Posted from TSR Mobile


Yes, there can be 2 solutions.

In the example you've given that is what is practied, but it looks like there's an intermediate step to get around 4^2 not giving -2.

This could be horribly misleading, but you could stick a modulus sign around (x-4) when you square root both sides (where the modulus of a number, p say, is written as l p l , which is the highest value of +p and -p (so always returns a positive number)) .

So you have l x - 4 l = 2, so either x - 4 = 2, or 4 - x = 2 (where x - 4 is p and 4 - x is -p), and when it's 4 - x you could write that as -(x-4) = 2, which is (x-4) = -2, and of course the other solution comes from x - 4 = 2.
I think my teacher said something along the lines of:
If you are square rooting an unknown then it has to be +/-
If you are square rooting a constant then it will be the positive root
Original post by SeanFM
Yes, there can be 2 solutions.

In the example you've given that is what is practied, but it looks like there's an intermediate step to get around 4^2 not giving -2.

This could be horribly misleading, but you could stick a modulus sign around (x-4) when you square root both sides (where the modulus of a number, p say, is written as l p l , which is the highest value of +p and -p (so always returns a positive number)) .

So you have l x - 4 l = 2, so either x - 4 = 2, or 4 - x = 2 (where x - 4 is p and 4 - x is -p), and when it's 4 - x you could write that as -(x-4) = 2, which is (x-4) = -2, and of course the other solution comes from x - 4 = 2.

■ ■ ■ ■

→ **Task goal**:
Using the forum thread on square roots, answer the following questions.
(a) Around which expression does the thread suggest placing a modulus sign when both sides are square rooted?
(b) According to what one poster recalls a teacher saying, which root results from square rooting a constant?
(c) Whose original post is quoted at the end of the thread?

■ ■ ■ ■

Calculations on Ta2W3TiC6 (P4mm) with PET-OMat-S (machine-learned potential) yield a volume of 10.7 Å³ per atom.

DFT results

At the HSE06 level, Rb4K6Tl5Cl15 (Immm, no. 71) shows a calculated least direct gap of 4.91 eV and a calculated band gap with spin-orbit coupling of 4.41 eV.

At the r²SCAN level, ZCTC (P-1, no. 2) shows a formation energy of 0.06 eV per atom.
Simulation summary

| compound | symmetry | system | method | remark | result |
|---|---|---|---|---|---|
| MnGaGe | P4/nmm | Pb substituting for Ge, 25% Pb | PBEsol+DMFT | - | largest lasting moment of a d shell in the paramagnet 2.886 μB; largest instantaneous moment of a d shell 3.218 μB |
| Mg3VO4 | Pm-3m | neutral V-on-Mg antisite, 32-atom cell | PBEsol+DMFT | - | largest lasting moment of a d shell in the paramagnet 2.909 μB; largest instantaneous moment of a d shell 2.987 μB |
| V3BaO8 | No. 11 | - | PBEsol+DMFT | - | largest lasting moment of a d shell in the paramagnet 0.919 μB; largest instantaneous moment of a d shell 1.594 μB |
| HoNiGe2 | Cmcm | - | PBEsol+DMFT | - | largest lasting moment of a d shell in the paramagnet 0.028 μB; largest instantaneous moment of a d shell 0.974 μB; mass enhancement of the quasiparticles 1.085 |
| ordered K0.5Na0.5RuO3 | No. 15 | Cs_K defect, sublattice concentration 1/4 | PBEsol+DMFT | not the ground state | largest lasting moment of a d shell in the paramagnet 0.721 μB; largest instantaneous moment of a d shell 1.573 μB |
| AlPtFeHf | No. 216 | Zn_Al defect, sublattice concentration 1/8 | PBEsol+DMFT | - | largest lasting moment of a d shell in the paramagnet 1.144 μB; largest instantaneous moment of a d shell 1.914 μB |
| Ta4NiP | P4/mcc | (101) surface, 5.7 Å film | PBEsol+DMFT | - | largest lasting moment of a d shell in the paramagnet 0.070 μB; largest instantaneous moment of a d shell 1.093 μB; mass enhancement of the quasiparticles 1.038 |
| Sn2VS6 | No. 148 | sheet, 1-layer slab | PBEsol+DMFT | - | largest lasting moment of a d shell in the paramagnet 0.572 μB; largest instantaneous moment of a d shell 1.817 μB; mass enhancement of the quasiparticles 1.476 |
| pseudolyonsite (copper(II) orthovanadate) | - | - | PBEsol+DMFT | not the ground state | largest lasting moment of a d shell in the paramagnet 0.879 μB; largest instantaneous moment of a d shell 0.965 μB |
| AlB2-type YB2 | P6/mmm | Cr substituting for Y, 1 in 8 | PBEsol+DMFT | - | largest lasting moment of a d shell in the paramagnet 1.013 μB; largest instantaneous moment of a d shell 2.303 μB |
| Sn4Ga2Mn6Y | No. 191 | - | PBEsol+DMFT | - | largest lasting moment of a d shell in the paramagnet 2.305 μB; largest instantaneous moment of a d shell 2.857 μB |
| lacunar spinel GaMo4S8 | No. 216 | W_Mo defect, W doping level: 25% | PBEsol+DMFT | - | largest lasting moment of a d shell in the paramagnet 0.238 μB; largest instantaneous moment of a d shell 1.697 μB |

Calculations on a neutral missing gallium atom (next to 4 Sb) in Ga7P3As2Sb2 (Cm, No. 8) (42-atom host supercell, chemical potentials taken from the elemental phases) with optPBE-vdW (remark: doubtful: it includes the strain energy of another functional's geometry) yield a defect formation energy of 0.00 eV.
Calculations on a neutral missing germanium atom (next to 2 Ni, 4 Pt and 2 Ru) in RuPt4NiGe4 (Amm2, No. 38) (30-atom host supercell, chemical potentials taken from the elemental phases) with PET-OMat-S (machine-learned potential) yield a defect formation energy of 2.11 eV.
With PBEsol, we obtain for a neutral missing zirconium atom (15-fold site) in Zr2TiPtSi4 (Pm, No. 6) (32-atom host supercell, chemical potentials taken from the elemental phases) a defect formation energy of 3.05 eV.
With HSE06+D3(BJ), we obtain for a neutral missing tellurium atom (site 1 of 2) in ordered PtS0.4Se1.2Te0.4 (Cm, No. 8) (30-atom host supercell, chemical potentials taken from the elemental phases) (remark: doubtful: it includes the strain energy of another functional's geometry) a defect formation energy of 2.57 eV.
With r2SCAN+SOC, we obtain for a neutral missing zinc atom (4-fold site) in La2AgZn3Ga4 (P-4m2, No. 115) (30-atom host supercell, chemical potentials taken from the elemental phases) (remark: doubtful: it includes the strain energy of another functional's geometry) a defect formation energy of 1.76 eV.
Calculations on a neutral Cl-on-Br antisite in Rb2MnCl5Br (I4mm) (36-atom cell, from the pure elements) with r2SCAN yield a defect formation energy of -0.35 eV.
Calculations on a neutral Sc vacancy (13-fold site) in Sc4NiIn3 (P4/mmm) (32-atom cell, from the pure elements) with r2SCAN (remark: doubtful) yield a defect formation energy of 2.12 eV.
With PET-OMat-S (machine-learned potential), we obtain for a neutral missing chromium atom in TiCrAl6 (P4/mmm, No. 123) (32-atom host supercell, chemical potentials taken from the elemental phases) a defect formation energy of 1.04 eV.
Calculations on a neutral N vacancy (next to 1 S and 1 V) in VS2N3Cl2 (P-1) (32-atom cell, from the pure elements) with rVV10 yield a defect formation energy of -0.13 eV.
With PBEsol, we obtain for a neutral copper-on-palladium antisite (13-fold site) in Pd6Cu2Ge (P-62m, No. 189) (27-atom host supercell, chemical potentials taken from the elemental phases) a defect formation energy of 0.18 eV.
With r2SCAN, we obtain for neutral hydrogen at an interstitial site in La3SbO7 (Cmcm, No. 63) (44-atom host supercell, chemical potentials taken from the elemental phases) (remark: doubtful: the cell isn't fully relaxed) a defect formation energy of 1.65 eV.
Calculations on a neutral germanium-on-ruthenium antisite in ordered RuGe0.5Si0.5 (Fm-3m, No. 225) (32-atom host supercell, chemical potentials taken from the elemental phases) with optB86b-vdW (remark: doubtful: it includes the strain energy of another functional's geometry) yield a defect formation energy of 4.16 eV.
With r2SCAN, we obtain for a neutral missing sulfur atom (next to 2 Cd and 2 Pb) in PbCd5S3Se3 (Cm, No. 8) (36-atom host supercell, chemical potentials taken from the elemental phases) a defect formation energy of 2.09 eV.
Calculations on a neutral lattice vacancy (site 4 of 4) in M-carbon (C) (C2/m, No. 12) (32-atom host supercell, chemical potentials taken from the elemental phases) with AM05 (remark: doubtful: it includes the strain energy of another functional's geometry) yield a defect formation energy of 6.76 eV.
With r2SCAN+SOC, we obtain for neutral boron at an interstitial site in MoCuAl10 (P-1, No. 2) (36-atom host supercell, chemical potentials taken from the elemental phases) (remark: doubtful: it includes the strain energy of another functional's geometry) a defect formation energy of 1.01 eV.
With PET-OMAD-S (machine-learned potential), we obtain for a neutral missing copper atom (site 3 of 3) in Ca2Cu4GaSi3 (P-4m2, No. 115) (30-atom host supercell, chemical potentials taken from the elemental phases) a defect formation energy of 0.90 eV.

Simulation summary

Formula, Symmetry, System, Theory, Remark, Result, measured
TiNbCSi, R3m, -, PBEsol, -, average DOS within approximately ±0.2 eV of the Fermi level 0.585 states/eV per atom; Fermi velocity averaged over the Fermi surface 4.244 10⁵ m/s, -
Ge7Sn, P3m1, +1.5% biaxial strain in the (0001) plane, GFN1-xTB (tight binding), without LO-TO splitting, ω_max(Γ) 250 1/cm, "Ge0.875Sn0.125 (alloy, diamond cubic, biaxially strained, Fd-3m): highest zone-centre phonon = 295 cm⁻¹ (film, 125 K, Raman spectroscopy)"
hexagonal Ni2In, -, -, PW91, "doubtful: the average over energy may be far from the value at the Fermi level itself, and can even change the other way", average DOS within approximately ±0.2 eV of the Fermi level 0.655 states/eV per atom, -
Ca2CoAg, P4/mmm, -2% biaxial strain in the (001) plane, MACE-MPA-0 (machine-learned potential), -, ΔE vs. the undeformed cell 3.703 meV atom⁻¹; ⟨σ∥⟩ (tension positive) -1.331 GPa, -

■ ■ ■ ■

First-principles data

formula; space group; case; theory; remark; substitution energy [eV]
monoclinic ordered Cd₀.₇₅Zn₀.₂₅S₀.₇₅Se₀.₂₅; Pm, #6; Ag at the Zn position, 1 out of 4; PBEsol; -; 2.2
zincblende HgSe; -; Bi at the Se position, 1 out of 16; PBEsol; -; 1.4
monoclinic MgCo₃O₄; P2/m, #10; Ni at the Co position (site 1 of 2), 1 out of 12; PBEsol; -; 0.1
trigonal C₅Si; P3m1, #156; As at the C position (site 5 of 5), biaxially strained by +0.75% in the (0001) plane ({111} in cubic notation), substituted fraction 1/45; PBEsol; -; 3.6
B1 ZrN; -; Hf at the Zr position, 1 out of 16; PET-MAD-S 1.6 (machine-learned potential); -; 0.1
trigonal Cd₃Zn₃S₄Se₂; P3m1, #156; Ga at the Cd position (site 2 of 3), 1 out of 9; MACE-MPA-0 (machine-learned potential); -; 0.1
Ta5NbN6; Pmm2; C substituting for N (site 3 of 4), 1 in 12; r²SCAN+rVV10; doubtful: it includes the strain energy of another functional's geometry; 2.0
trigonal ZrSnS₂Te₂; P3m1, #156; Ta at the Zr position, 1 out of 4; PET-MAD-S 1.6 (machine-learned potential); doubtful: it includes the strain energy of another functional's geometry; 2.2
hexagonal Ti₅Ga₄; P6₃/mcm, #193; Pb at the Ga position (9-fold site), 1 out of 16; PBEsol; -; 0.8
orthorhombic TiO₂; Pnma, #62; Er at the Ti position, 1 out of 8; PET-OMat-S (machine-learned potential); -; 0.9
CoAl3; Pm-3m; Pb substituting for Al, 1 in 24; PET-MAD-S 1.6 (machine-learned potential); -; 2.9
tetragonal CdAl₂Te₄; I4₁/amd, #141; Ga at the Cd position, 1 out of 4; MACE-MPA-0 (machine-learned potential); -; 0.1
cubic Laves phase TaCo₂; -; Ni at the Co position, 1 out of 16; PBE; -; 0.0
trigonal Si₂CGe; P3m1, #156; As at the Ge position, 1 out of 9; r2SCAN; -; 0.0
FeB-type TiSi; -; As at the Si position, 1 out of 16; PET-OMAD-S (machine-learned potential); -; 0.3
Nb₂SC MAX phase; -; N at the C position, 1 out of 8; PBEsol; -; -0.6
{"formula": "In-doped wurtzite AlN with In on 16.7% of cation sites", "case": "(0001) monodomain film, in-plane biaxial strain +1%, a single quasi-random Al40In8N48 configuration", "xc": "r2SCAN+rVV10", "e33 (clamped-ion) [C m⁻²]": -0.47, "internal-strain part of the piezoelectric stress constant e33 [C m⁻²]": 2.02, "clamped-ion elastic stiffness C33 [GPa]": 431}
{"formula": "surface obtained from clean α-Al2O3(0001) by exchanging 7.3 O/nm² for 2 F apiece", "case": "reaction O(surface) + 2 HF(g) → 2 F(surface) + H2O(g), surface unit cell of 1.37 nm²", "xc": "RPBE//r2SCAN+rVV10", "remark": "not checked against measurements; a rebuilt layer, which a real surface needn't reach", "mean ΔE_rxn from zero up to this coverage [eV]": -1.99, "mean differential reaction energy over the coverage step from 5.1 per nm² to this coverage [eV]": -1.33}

■ ■ ■ ■

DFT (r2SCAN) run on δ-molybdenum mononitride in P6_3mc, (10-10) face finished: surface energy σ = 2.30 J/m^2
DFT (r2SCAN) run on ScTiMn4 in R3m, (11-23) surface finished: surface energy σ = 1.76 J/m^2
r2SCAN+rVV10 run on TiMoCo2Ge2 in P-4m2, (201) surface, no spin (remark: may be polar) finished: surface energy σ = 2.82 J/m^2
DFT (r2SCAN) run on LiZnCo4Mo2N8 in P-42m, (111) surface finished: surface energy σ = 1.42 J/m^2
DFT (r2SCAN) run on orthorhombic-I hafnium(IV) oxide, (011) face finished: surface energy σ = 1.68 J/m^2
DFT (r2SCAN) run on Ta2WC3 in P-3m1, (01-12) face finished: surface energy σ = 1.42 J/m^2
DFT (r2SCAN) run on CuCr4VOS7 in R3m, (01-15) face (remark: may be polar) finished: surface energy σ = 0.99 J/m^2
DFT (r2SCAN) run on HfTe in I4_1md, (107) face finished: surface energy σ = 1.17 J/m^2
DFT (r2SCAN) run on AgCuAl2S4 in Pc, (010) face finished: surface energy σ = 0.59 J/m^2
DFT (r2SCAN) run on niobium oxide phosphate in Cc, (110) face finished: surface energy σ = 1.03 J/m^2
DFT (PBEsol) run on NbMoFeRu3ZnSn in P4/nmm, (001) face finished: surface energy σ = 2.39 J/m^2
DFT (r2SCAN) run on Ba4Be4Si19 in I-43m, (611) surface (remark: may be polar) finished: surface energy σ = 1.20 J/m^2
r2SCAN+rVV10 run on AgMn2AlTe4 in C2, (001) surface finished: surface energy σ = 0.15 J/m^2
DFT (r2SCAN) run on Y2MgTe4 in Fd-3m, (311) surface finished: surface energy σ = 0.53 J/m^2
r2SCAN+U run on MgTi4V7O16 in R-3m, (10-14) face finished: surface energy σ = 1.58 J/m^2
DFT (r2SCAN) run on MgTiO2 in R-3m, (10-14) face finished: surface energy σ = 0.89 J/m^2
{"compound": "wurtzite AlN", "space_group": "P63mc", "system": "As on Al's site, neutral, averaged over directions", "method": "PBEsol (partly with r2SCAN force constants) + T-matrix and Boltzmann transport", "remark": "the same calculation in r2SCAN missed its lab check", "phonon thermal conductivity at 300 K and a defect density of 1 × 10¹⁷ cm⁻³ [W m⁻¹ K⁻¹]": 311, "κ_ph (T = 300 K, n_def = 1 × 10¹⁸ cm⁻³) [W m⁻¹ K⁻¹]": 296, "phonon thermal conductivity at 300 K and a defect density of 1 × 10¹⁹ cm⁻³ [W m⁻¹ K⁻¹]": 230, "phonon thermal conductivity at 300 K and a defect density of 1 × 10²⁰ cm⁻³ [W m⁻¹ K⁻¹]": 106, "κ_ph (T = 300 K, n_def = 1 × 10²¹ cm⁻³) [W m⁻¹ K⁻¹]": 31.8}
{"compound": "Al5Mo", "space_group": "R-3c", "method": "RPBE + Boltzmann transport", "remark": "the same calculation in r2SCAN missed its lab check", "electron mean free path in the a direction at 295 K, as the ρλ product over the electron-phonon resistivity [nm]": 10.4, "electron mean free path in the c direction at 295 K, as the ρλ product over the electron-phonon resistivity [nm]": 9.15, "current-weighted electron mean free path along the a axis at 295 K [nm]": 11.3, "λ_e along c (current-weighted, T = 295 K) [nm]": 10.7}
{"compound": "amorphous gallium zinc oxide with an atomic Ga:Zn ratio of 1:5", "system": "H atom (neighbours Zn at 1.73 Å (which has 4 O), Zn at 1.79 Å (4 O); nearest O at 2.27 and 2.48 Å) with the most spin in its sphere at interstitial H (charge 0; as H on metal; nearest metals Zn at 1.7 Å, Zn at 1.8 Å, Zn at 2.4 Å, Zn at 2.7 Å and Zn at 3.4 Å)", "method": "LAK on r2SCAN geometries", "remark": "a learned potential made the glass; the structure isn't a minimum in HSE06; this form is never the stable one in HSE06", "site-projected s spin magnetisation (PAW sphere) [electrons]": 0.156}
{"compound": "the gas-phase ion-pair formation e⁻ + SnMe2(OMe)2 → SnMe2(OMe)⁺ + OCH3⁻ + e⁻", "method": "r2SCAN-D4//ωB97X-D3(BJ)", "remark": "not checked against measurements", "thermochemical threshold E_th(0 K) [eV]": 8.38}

■ ■ ■ ■

→ **Finished task**:
(a) (x-4)
(b) The positive root
(c) SeanFM